The Doctor is trying to throw Ian and Barbara out of the TARDIS; alas he’s taken them to the French Revolution instead of their home. They find a seemingly abandoned house, then find two revolutionaries. The French Army turns up, kills the revolutionaries, capture Ian/Barbara/Susan, then start burning the house with the Doctor still in it…

This is perhaps the least confident start to a serial we’ve had yet. Part of this is possibly a case of comparison – after the past few serials have put such a heavy focus on character development, it’s strange to have the Doctor suddenly revert to his earliest characterisation as a grumpy miser who’s prone to throwing people off his craft. The temptation is to note that Dennis Spooner is a new writer to the show and thus conclude that he’s drawing on an older version of the characters than Lucarotti and Nation are, but once the Doctor leaves the TARDIS, he seems to immediately forget his grumbles and starts giddily investigating his surroundings. This is much more in tune with his current characterisation, implying that the reversion to grump was purely there to get the cliffhanger to work. The constant movement from one version of the character to another puts you on uneven footing, resulting in an uneven tone.
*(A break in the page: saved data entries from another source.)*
| crystal | space group | method | remark | electron effective mass [m_e] |
|---|---|---|---|---|
| Li3NbO4 | Imm2 | WC | - | 0.70 |
| Cs3H2F | Immm | r2SCAN meta-GGA | doubtful | 0.78 |
| O4SiTi | P6_3mc | r2SCAN meta-GGA | - | 2.95 |
| GeMg2N4Si | I-4 | r2SCAN+D3(BJ) | - | 0.62 |
| CdNa2SnTe4 | I-4 | r2SCAN+D3(BJ)-ATM | - | 0.29 |
| GaHLiSb | P3m1 | TASK | - | 0.29 |
| BaO6SeW | P3 | MS0 | - | 1.63 |
| Zn2C3 | C2/m | GGA-PBEsol | - | 0.87 |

## B1 scandium monoarsenide(001) slab, 13.5 Å thick layer
SOGGA results
DOS near EF (about ±0.2 eV): 0.140 states/eV per atom

## HfNb2Si2, (100) film, about 10 Å thick (on the ordered crystal's own axes), with Ta for the outermost Nb
mBEEF results
DOS near EF (about ±0.2 eV): 0.634 states/eV per atom

## InAg2BaSe4 [#121]
r2SCAN-L results
DOS near EF (about ±0.2 eV): 0.342 states/eV per atom

## Cu3Ni2Pt [#8]
HSE03 results
remark: doubtful: a missing or small moment may come from starting with too little spin, or none
DOS near EF (about ±0.2 eV): 0.499 states/eV per atom

## Mo4W4Ta(100) slab [#139], 14.2 Å thick layer
HSE06 results
DOS near EF (about ±0.2 eV): 0.593 states/eV per atom

## InSrP, (100) slab, ca. 7 Å thick, in the ordered crystal's own setting, outermost Sr sites occupied by Ba
GGA-PBEsol results
remark: doubtful
DOS near EF (about ±0.2 eV): 0.415 states/eV per atom

## TiBi4 [C2/c]
HSE06 results
DOS near EF (about ±0.2 eV): 0.494 states/eV per atom

## IrCo2Al [P4/mmm], (110) surface, 5.5 Å film
GGA-PBEsol results
remark: doubtful
DOS near EF (about ±0.2 eV): 1.425 states/eV per atom
spin polarization around the Fermi energy: -13.92 %

## NiPt2Ru3 [#8]
HSE06 results
DOS near EF (about ±0.2 eV): 0.792 states/eV per atom

## Ir2Mg4GeSi(11-20) slab [#187], 10.5 Å thick layer
MS0 results
DOS near EF (about ±0.2 eV): 0.436 states/eV per atom

## VWZr2C4 [#160]
HSE06 results
DOS near EF (about ±0.2 eV): 0.245 states/eV per atom

## GaAu2Sb(110) slab [#122], 6.4 Å thick layer
LDA results
DOS near EF (about ±0.2 eV): 0.354 states/eV per atom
1. Zn4TeS3 in Pmn21: derived from AMSET without the carriers' screening of phonons (r2SCAN's bands fitted to HSE06's, with spin-orbit coupling), and from the phonons' Boltzmann equation (r2SCAN+rVV10) peak p-type ZT at 600 K with the lattice thermal conductivity scaled from 300 K 0.0467
2. Zn₃Ag₄ in I4/mmm, (001) surface plane: DFT-r2SCAN surface energy γ 0.97 J/m^2
3. Sc₅Si₂S₂ in Cmce: DFT-r2SCAN rigidity modulus 54 GPa, Young's modulus (Y) 136 GPa
4. Sn₂MgO₅ in Cmcm: r2SCAN+rVV10 BTE-calculated LTC along the a axis at 300 K using r2SCAN 11.56 W/mK, phonon thermal conductivity along b at 300 K from r²SCAN Boltzmann transport calculations 9.87 W/mK, r2SCAN BTE lattice thermal conductivity along c at 300 K 11.11 W/mK, phonon mean free path at 50% cumulative lattice thermal conductivity at 300 K (BTE, r2SCAN) 88.9 nm, average lattice thermal conductivity κL at 300 K without isotope scattering (Boltzmann transport equation, r2SCAN) 10.96 W/mK, fractional four-phonon contribution to the inverse lifetime of heat-carrying phonons at 300 K from Boltzmann transport theory at the r2SCAN level 10.9 %
5. h-InYO₃: a photodiode's simulation (drift-diffusion, with HSE06's gap and AMSET on r2SCAN's bands) photodiode f_3dB 6.16 GHz, bandwidth × quantum efficiency 6.16 GHz, J_sat 518.8 A/cm², quantum efficiency η at λ = 193 nm 100 %
6. Zn₃PtBa in Imma: DFT-r2SCAN net magnetic moment μ 0.00 Bohr magnetons per atom
7. B2 AlCo: r2SCAN+rVV10 rigidity modulus 140 GPa, Young's modulus (Y) 334 GPa [measured: Young's modulus = 294 GPa (B2)]
8. ZnK₂Te₂ in Ibam: DD-r2SCANH with spin-orbit coupling difference between the lowest direct and fundamental band gaps (E_dir − Eg) in DD-r2SCANH 0.22 eV
9. hexagonal antiperovskite BiBa₃N: DFT-HSE06 net magnetic moment μ 0.00 Bohr magnetons per atom
10. CuCa₂N₂ in I4/mmm: r2SCAN+rVV10 atomic volume 15.2 Å³ per atom
11. ErHo₆S₈ in Fm3̄m: DFT-r2SCAN (remark: 4f moments left out) net magnetic moment μ 0.00 Bohr magnetons per atom
12. BiPbO₂Br in I4mm: r2SCAN+rVV10 atomic volume 20.3 Å³ per atom
13. Mo₂Mg₄O₉ in C2/c: HSE06, of the electrons alone, at long wavelengths double refraction 0.084, refractive index n 2.009
14. ZrRh3B in Pm-3m, (210) surface: DFT-r2SCAN surface energy γ 2.36 J/m^2
15. VZn₂N₃ in Cmc2₁, wavelength: 405, thickness: 400, diameter: 20, bias: 0.8, gap: HSE06, bands: semilocal, electron mobility: 15: a device simulation on DFT inputs (remark: with an input set by hand) μe in the photodiode 15.0 cm2/V·s
16. SnTi₂O₆ in P3̄1m, gap: HSE06, wavelength: 193, thickness: 500: DFT-r2SCAN calculated Kane energy at the minimum direct band gap 0.02 eV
DFT results

trigonal CsRu(PO4)2 (P-3, trigonal) by r2SCANh => computed direct band gap 1.98 eV, density 3.80 g/cc
rhombohedral bismuth cobaltite (R-3, rhombohedral) by HSE06 => computed direct band gap 3.34 eV
BaCuSeF (Cmme) by HSE06 => computed direct band gap 2.87 eV, density 5.47 g/cc; vs experiment: BaCuSeF (P4/nmm): band gap = 3.0 eV (298 K, bulk sample, undoped)
MgMoO4 (Cmcm) by HSE06 => computed direct band gap 5.48 eV; vs experiment: MgMoO4 (C2/m): optical gap = 4.97 eV (the energy at which the edge's Urbach tails converge, from 100 to 500 K, by optical absorption, on a single crystal)
Na2BaHfSi2O8 (P-3) by HSE06 => computed direct band gap 6.06 eV, density 4.96 g/cc, E_compound − E_competing phases 8 meV/atom
tetragonal Mn4Te3Se (I-42m, tetragonal) by HSE06 => computed direct band gap 2.80 eV
tetragonal Be2TiSe4 (I-42m, tetragonal) by HSE06+D3 => computed direct band gap 2.83 eV, density 4.27 g/cc, E_compound − E_competing phases 254 meV/atom
tetragonal Ba4Mn2Nb2O11 (I4/mmm, tetragonal) by PBEsol => computed direct band gap 0.54 eV
monoclinic BaGe2S5 (Cm, monoclinic) by HSE06 => computed direct band gap 2.71 eV
CaY2Te4 (R-3m) by HSE06 => computed direct band gap 2.47 eV
monoclinic PrNiO3 (P2_1/c, monoclinic) by HSE06 (remark: 4f levels left out) => computed direct band gap 2.28 eV
monoclinic Ca2Ni3O6 (C2/m, monoclinic) by r2SCAN+U => computed direct band gap 1.24 eV
tetragonal Ga2TeSe4 (I4/m, tetragonal) by HSE06 => computed direct band gap 2.51 eV
orthorhombic FrAuO2 (Cmcm, orthorhombic) by r2SCAN => computed direct band gap 2.25 eV
monoclinic Cu2BeSiSe4 (Pc, monoclinic) by HSE06 => computed direct band gap 2.46 eV
cubic KLiTe (F-43m, cubic) by HSE06 => computed direct band gap 3.44 eV
tetragonal Na2BaSnS4 (I-42d, tetragonal) by HSE06 => computed direct band gap 2.90 eV; vs experiment: band gap = 3.27 eV (tetragonal, single crystal)
monoclinic Ba(SCN)Cl (P2_1/m, monoclinic) by HSE06 => computed direct band gap 5.37 eV
CsH (I4/m) by HSE06 => computed direct band gap 3.42 eV; vs experiment: CsH (Fm-3m): band gap = 4.4 eV (at zero pressure)
rhombohedral K3Ag3P2 (R-3m, rhombohedral) by PBE => computed direct band gap 1.32 eV
monoclinic Li2Ti2WOF14 (C2, monoclinic) by HSE06 => computed direct band gap 5.79 eV
rhombohedral Sr2ZnTeO6 (R-3m, rhombohedral) by HSE06 => computed direct band gap 4.26 eV; vs experiment: Sr2ZnTeO6 (C2/m): band gap = 4.14 eV (powder, 298 K, diffuse reflectance)
ZnCl2 (R-3m) by HSE06 => computed direct band gap 5.90 eV
monoclinic KLiBe2F6 (C2/c, monoclinic) by HSE06 => computed direct band gap 10.09 eV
Simulation summary

Q: What does PBEsol+DMFT give for VNi4Si3 (P4/mmm)?
A: The largest screened d-shell local moment in the paramagnetic phase is 0.730 μ_B, the max. instantaneous d moment is 1.994 μ_B and the quasiparticle mass enhancement is 1.482.

Task: estimate the vdW-DF3-opt2 result for a (100)-oriented SrTiN2 surface (P4/nmm) (9.6 Å thick layer).
Answer: E_vac − E_CBM 2.3 eV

Admittedly, the work with Barbara and Ian is much better. The scene of them playfully flattering the Doctor into leaving the TARDIS with them shows that they’re now characters who know the Doctor well enough to manage his moods. Despite being a scene in which two people manipulate another into not abandoning them, it communicates a cosy familiarity rather than hostility. This is again more in the mode of the Marco Polo serial than it is the Caveman one. But even here, the script veers backwards and forwards between one state and another. The script treats the idea of Ian and Barbara getting kicked out of the TARDIS as bad enough to be a cliffhanger, yet Ian and Barbara themselves seem largely OK with it. Then it turns out that the TARDIS has landed in the wrong place and they’re equally fine with staying with the Doctor. The actual stakes here are quite diffuse – we’re being asked by the cliffhanger to care about something that the script doesn’t treat as an actual problem.